* Problem description: Word for word, retype the first line of the records and every following line through the one containing "formula, space group, system, functional, result, experiment".
──────── Excerpted records ────────
Simulation summary

formula, space group, system, functional, result, experiment
BaZn(CO₃)₂, No. 148, -, "r2SCAN, harmonic", "lowest zone-center optical phonon frequency from r2SCAN (imaginary modes shown as negative) -46 cm-1; highest zone-centre mode frequency from r²SCAN, neglecting LO–TO splitting 1413 cm-1; r2SCAN minimum phonon frequency ω_min over cell-doubling modes (< 0 if imaginary) -38 cm-1; r2SCAN most negative phonon frequency (0 if no imaginary modes) -46 cm-1; ω_max (r2SCAN) 1552 cm-1", -
scheelite-type BaMoO4, I41/a, -, "r2SCAN, harmonic", "lowest zone-center optical phonon frequency from r2SCAN (imaginary modes shown as negative) 77 cm-1; highest zone-centre mode frequency from r²SCAN, neglecting LO–TO splitting 908 cm-1; r2SCAN minimum phonon frequency ω_min over cell-doubling modes (< 0 if imaginary) 48 cm-1; r2SCAN most negative phonon frequency (0 if no imaginary modes) 0 cm-1; ω_max (r2SCAN) 912 cm-1; avg. phonon freq. (DFT, r2SCAN) 342 cm-1", highest zone-centre phonon = 892 cm⁻¹ (spontaneous Raman)
MgTi₄N₅, No. 71, element: N, "r2SCAN, harmonic", "lowest zone-center optical phonon frequency from r2SCAN (imaginary modes shown as negative) 157 cm-1; highest zone-centre mode frequency from r²SCAN, neglecting LO–TO splitting 619 cm-1; r2SCAN minimum phonon frequency ω_min over cell-doubling modes (< 0 if imaginary) 63 cm-1; r2SCAN most negative phonon frequency (0 if no imaginary modes) 0 cm-1; ω_max (r2SCAN) 668 cm-1; avg. phonon freq. (DFT, r2SCAN) 404 cm-1", -
BaAg₂MnV₂O₈, No. 147, -, "harmonic phonons (r2SCAN+rVV10, with PBEsol+U's Born charges)", "lowest zone-center optical phonon frequency from r2SCAN (imaginary modes shown as negative) 43 cm-1; highest zone-centre mode frequency from r²SCAN, neglecting LO–TO splitting 878 cm-1; r2SCAN minimum phonon frequency ω_min over cell-doubling modes (< 0 if imaginary) -15 cm-1; r2SCAN most negative phonon frequency (0 if no imaginary modes) -15 cm-1; ω_max (r2SCAN) 929 cm-1", -
Rh2MoO6, P42/mnm, -, "r2SCAN+rVV10, harmonic", "lowest zone-center optical phonon frequency from r2SCAN (imaginary modes shown as negative) 113 cm-1; highest zone-centre mode frequency from r²SCAN, neglecting LO–TO splitting 778 cm-1; r2SCAN minimum phonon frequency ω_min over cell-doubling modes (< 0 if imaginary) -133 cm-1; r2SCAN most negative phonon frequency (0 if no imaginary modes) -133 cm-1; ω_max (r2SCAN) 778 cm-1", -
HfTaN₂, No. 123, -, "r2SCAN, harmonic", "lowest zone-center optical phonon frequency from r2SCAN (imaginary modes shown as negative) -56 cm-1; highest zone-centre mode frequency from r²SCAN, neglecting LO–TO splitting 516 cm-1; r2SCAN minimum phonon frequency ω_min over cell-doubling modes (< 0 if imaginary) -139 cm-1; r2SCAN most negative phonon frequency (0 if no imaginary modes) -139 cm-1; ω_max (r2SCAN) 599 cm-1", -
KAgZrS₃, No. 63, -, "r2SCAN+rVV10, harmonic", "lowest zone-center optical phonon frequency from r2SCAN (imaginary modes shown as negative) -63 cm-1; highest zone-centre mode frequency from r²SCAN, neglecting LO–TO splitting 323 cm-1; r2SCAN minimum phonon frequency ω_min over cell-doubling modes (< 0 if imaginary) -62 cm-1; r2SCAN most negative phonon frequency (0 if no imaginary modes) -63 cm-1; ω_max (r2SCAN) 329 cm-1", -
Zr₃₅Ti₃₆IrAl₃₆, No. 166, element: Ir, "r2SCAN, harmonic", "lowest zone-center optical phonon frequency from r2SCAN (imaginary modes shown as negative) 33 cm-1; highest zone-centre mode frequency from r²SCAN, neglecting LO–TO splitting 347 cm-1; r2SCAN most negative phonon frequency (0 if no imaginary modes) 0 cm-1; ω_max (r2SCAN) 347 cm-1; avg. phonon freq. (DFT, r2SCAN) 207 cm-1; r2SCAN ratio of the top to the bottom of the first phonon gap (1 if gapless) 1.03", -
Ba7Ca(O2)8, Cm, -, "r2SCAN, harmonic", "lowest zone-center optical phonon frequency from r2SCAN (imaginary modes shown as negative) 62 cm-1; highest zone-centre mode frequency from r²SCAN, neglecting LO–TO splitting 921 cm-1; r2SCAN minimum phonon frequency ω_min over cell-doubling modes (< 0 if imaginary) 41 cm-1; r2SCAN most negative phonon frequency (0 if no imaginary modes) 0 cm-1; ω_max (r2SCAN) 921 cm-1; avg. phonon freq. (DFT, r2SCAN) 261 cm-1", -
ZnTiN₂, No. 166, -, "r2SCAN, harmonic", "lowest zone-center optical phonon frequency from r2SCAN (imaginary modes shown as negative) -139 cm-1; highest zone-centre mode frequency from r²SCAN, neglecting LO–TO splitting 667 cm-1; r2SCAN minimum phonon frequency ω_min over cell-doubling modes (< 0 if imaginary) -127 cm-1; r2SCAN most negative phonon frequency (0 if no imaginary modes) -139 cm-1; ω_max (r2SCAN) 678 cm-1", -
Be₁₅PbGe₁₆P₃₂, No. 81, -, "r2SCAN, harmonic", "lowest zone-center optical phonon frequency from r2SCAN (imaginary modes shown as negative) 28 cm-1; highest zone-centre mode frequency from r²SCAN, neglecting LO–TO splitting 607 cm-1; r2SCAN minimum phonon frequency ω_min over cell-doubling modes (< 0 if imaginary) 7 cm-1; r2SCAN most negative phonon frequency (0 if no imaginary modes) 0 cm-1; ω_max (r2SCAN) 607 cm-1; avg. phonon freq. (DFT, r2SCAN) 322 cm-1", -
Nb₃B₂, No. 127, element: Nb, "r2SCAN, harmonic", "lowest zone-center optical phonon frequency from r2SCAN (imaginary modes shown as negative) 193 cm-1; highest zone-centre mode frequency from r²SCAN, neglecting LO–TO splitting 648 cm-1; r2SCAN minimum phonon frequency ω_min over cell-doubling modes (< 0 if imaginary) 115 cm-1; r2SCAN most negative phonon frequency (0 if no imaginary modes) 0 cm-1; ω_max (r2SCAN) 648 cm-1; avg. phonon freq. (DFT, r2SCAN) 345 cm-1", -
KAlTe₂, No. 140, -, "r2SCAN, harmonic", "lowest zone-center optical phonon frequency from r2SCAN (imaginary modes shown as negative) 59 cm-1; highest zone-centre mode frequency from r²SCAN, neglecting LO–TO splitting 343 cm-1; r2SCAN minimum phonon frequency ω_min over cell-doubling modes (< 0 if imaginary) 36 cm-1; r2SCAN most negative phonon frequency (0 if no imaginary modes) 0 cm-1; ω_max (r2SCAN) 358 cm-1; avg. phonon freq. (DFT, r2SCAN) 139 cm-1", -
spinel MgRh₂O₄, No. 227, -, "r2SCAN, harmonic", "lowest zone-center optical phonon frequency from r2SCAN (imaginary modes shown as negative) 178 cm-1; highest zone-centre mode frequency from r²SCAN, neglecting LO–TO splitting 622 cm-1; r2SCAN minimum phonon frequency ω_min over cell-doubling modes (< 0 if imaginary) 93 cm-1; r2SCAN most negative phonon frequency (0 if no imaginary modes) 0 cm-1; ω_max (r2SCAN) 645 cm-1; avg. phonon freq. (DFT, r2SCAN) 399 cm-1", -
WRh2, Pnma, -, "r2SCAN, harmonic", "lowest zone-center optical phonon frequency from r2SCAN (imaginary modes shown as negative) 112 cm-1; highest zone-centre mode frequency from r²SCAN, neglecting LO–TO splitting 257 cm-1; r2SCAN minimum phonon frequency ω_min over cell-doubling modes (< 0 if imaginary) 61 cm-1; r2SCAN most negative phonon frequency (0 if no imaginary modes) 0 cm-1; ω_max (r2SCAN) 265 cm-1; avg. phonon freq. (DFT, r2SCAN) 176 cm-1", -
La24BiGa7O48, Cm, -, "r2SCAN, harmonic", "lowest zone-center optical phonon frequency from r2SCAN (imaginary modes shown as negative) -34 cm-1; highest zone-centre mode frequency from r²SCAN, neglecting LO–TO splitting 649 cm-1; r2SCAN minimum phonon frequency ω_min over cell-doubling modes (< 0 if imaginary) -41 cm-1; r2SCAN most negative phonon frequency (0 if no imaginary modes) -41 cm-1; ω_max (r2SCAN) 650 cm-1", -
Si(CN₂)₂, No. 224, -, "r2SCAN, harmonic", "lowest zone-center optical phonon frequency from r2SCAN (imaginary modes shown as negative) -65 cm-1; highest zone-centre mode frequency from r²SCAN, neglecting LO–TO splitting 2460 cm-1; r2SCAN minimum phonon frequency ω_min over cell-doubling modes (< 0 if imaginary) -60 cm-1; r2SCAN most negative phonon frequency (0 if no imaginary modes) -65 cm-1; ω_max (r2SCAN) 2478 cm-1", -
LiV₂N₃, No. 63, -, "r2SCAN, harmonic", "lowest zone-center optical phonon frequency from r2SCAN (imaginary modes shown as negative) 144 cm-1; highest zone-centre mode frequency from r²SCAN, neglecting LO–TO splitting 670 cm-1; r2SCAN minimum phonon frequency ω_min over cell-doubling modes (< 0 if imaginary) 72 cm-1; r2SCAN most negative phonon frequency (0 if no imaginary modes) 0 cm-1; ω_max (r2SCAN) 703 cm-1; avg. phonon freq. (DFT, r2SCAN) 407 cm-1", -
Y₈Al₇SbO₂₄, No. 2, -, "r2SCAN, harmonic", "lowest zone-center optical phonon frequency from r2SCAN (imaginary modes shown as negative) 67 cm-1; highest zone-centre mode frequency from r²SCAN, neglecting LO–TO splitting 737 cm-1; r2SCAN minimum phonon frequency ω_min over cell-doubling modes (< 0 if imaginary) 44 cm-1; r2SCAN most negative phonon frequency (0 if no imaginary modes) 0 cm-1; ω_max (r2SCAN) 800 cm-1; avg. phonon freq. (DFT, r2SCAN) 372 cm-1", -
Mg₂InN, No. 194, -, "r2SCAN, harmonic", "lowest zone-center optical phonon frequency from r2SCAN (imaginary modes shown as negative) 25 cm-1; highest zone-centre mode frequency from r²SCAN, neglecting LO–TO splitting 500 cm-1; r2SCAN minimum phonon frequency ω_min over cell-doubling modes (< 0 if imaginary) 12 cm-1; r2SCAN most negative phonon frequency (0 if no imaginary modes) 0 cm-1; ω_max (r2SCAN) 624 cm-1; avg. phonon freq. (DFT, r2SCAN) 280 cm-1", -
Ti₃GaC₄, No. 221, -, "r2SCAN, harmonic", "lowest zone-center optical phonon frequency from r2SCAN (imaginary modes shown as negative) 162 cm-1; highest zone-centre mode frequency from r²SCAN, neglecting LO–TO splitting 600 cm-1; r2SCAN minimum phonon frequency ω_min over cell-doubling modes (< 0 if imaginary) 137 cm-1; r2SCAN most negative phonon frequency (0 if no imaginary modes) 0 cm-1; ω_max (r2SCAN) 711 cm-1; avg. phonon freq. (DFT, r2SCAN) 391 cm-1", -
AlAsO₃, No. 148, -, "r2SCAN+rVV10, harmonic", "lowest zone-center optical phonon frequency from r2SCAN (imaginary modes shown as negative) 192 cm-1; highest zone-centre mode frequency from r²SCAN, neglecting LO–TO splitting 811 cm-1; r2SCAN minimum phonon frequency ω_min over cell-doubling modes (< 0 if imaginary) 26 cm-1; r2SCAN most negative phonon frequency (0 if no imaginary modes) 0 cm-1; ω_max (r2SCAN) 854 cm-1; avg. phonon freq. (DFT, r2SCAN) 438 cm-1", -
ZrMoN₂, No. 194, -, "r2SCAN, harmonic", "lowest zone-center optical phonon frequency from r2SCAN (imaginary modes shown as negative) 91 cm-1; highest zone-centre mode frequency from r²SCAN, neglecting LO–TO splitting 596 cm-1; r2SCAN minimum phonon frequency ω_min over cell-doubling modes (< 0 if imaginary) 53 cm-1; r2SCAN most negative phonon frequency (0 if no imaginary modes) 0 cm-1; ω_max (r2SCAN) 637 cm-1; avg. phonon freq. (DFT, r2SCAN) 349 cm-1", -
Mg₁₈Hg₁₇SnS₃₆, No. 5, -, "r2SCAN, harmonic", "lowest zone-center optical phonon frequency from r2SCAN (imaginary modes shown as negative) 11 cm-1; highest zone-centre mode frequency from r²SCAN, neglecting LO–TO splitting 375 cm-1; r2SCAN most negative phonon frequency (0 if no imaginary modes) 0 cm-1; ω_max (r2SCAN) 380 cm-1; avg. phonon freq. (DFT, r2SCAN) 194 cm-1; r2SCAN ratio of the top to the bottom of the first phonon gap (1 if gapless) 1.05", -
Pb₃₁SnSe₃₂, No. 221, -, "r2SCAN+rVV10, harmonic", "lowest zone-center optical phonon frequency from r2SCAN (imaginary modes shown as negative) 21 cm-1; highest zone-centre mode frequency from r²SCAN, neglecting LO–TO splitting 147 cm-1; r2SCAN minimum phonon frequency ω_min over cell-doubling modes (< 0 if imaginary) 37 cm-1; r2SCAN most negative phonon frequency (0 if no imaginary modes) 0 cm-1; ω_max (r2SCAN) 155 cm-1; avg. phonon freq. (DFT, r2SCAN) 82 cm-1", -
MgAuGa, No. 189, -, "r2SCAN, harmonic", "lowest zone-center optical phonon frequency from r2SCAN (imaginary modes shown as negative) 65 cm-1; highest zone-centre mode frequency from r²SCAN, neglecting LO–TO splitting 244 cm-1; r2SCAN minimum phonon frequency ω_min over cell-doubling modes (< 0 if imaginary) 1 cm-1; r2SCAN most negative phonon frequency (0 if no imaginary modes) 0 cm-1; ω_max (r2SCAN) 244 cm-1; avg. phonon freq. (DFT, r2SCAN) 139 cm-1", -
Sc₂GeO₂, No. 139, -, "r2SCAN+rVV10, harmonic", "lowest zone-center optical phonon frequency from r2SCAN (imaginary modes shown as negative) 68 cm-1; highest zone-centre mode frequency from r²SCAN, neglecting LO–TO splitting 651 cm-1; r2SCAN minimum phonon frequency ω_min over cell-doubling modes (< 0 if imaginary) -91 cm-1; r2SCAN most negative phonon frequency (0 if no imaginary modes) -91 cm-1; ω_max (r2SCAN) 721 cm-1", -
Cu₂ZnAl, No. 25, -, "r2SCAN, harmonic", "lowest zone-center optical phonon frequency from r2SCAN (imaginary modes shown as negative) 137 cm-1; highest zone-centre mode frequency from r²SCAN, neglecting LO–TO splitting 302 cm-1; r2SCAN minimum phonon frequency ω_min over cell-doubling modes (< 0 if imaginary) -58 cm-1; r2SCAN most negative phonon frequency (0 if no imaginary modes) -58 cm-1; ω_max (r2SCAN) 328 cm-1", -
Sc6IrO12, R-3, -, "harmonic phonons (r2SCAN, with PBEsol+U's Born charges)", "lowest zone-center optical phonon frequency from r2SCAN (imaginary modes shown as negative) 144 cm-1; highest zone-centre mode frequency from r²SCAN, neglecting LO–TO splitting 757 cm-1; r2SCAN minimum phonon frequency ω_min over cell-doubling modes (< 0 if imaginary) 63 cm-1; r2SCAN most negative phonon frequency (0 if no imaginary modes) 0 cm-1; ω_max (r2SCAN) 760 cm-1; avg. phonon freq. (DFT, r2SCAN) 374 cm-1", -
Zr₂Sb, No. 139, -, "r2SCAN, harmonic", "lowest zone-center optical phonon frequency from r2SCAN (imaginary modes shown as negative) 77 cm-1; highest zone-centre mode frequency from r²SCAN, neglecting LO–TO splitting 263 cm-1; r2SCAN minimum phonon frequency ω_min over cell-doubling modes (< 0 if imaginary) 23 cm-1; r2SCAN most negative phonon frequency (0 if no imaginary modes) 0 cm-1; ω_max (r2SCAN) 263 cm-1; avg. phonon freq. (DFT, r2SCAN) 149 cm-1", -
alpha-NbO₂, -, -, "r2SCAN, harmonic", "lowest zone-center optical phonon frequency from r2SCAN (imaginary modes shown as negative) 72 cm-1; highest zone-centre mode frequency from r²SCAN, neglecting LO–TO splitting 777 cm-1; r2SCAN minimum phonon frequency ω_min over cell-doubling modes (< 0 if imaginary) 58 cm-1; r2SCAN most negative phonon frequency (0 if no imaginary modes) 0 cm-1; ω_max (r2SCAN) 778 cm-1; avg. phonon freq. (DFT, r2SCAN) 361 cm-1", -
ordered Mg₀.₅Zn₀.₅Ag, No. 225, -, "r2SCAN, harmonic", "lowest zone-center optical phonon frequency from r2SCAN (imaginary modes shown as negative) 98 cm-1; highest zone-centre mode frequency from r²SCAN, neglecting LO–TO splitting 242 cm-1; r2SCAN minimum phonon frequency ω_min over cell-doubling modes (< 0 if imaginary) 38 cm-1; r2SCAN most negative phonon frequency (0 if no imaginary modes) 0 cm-1; ω_max (r2SCAN) 249 cm-1; avg. phonon freq. (DFT, r2SCAN) 132 cm-1", -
────────
* Answer to the exercise:
Simulation summary

formula, space group, system, functional, result, experiment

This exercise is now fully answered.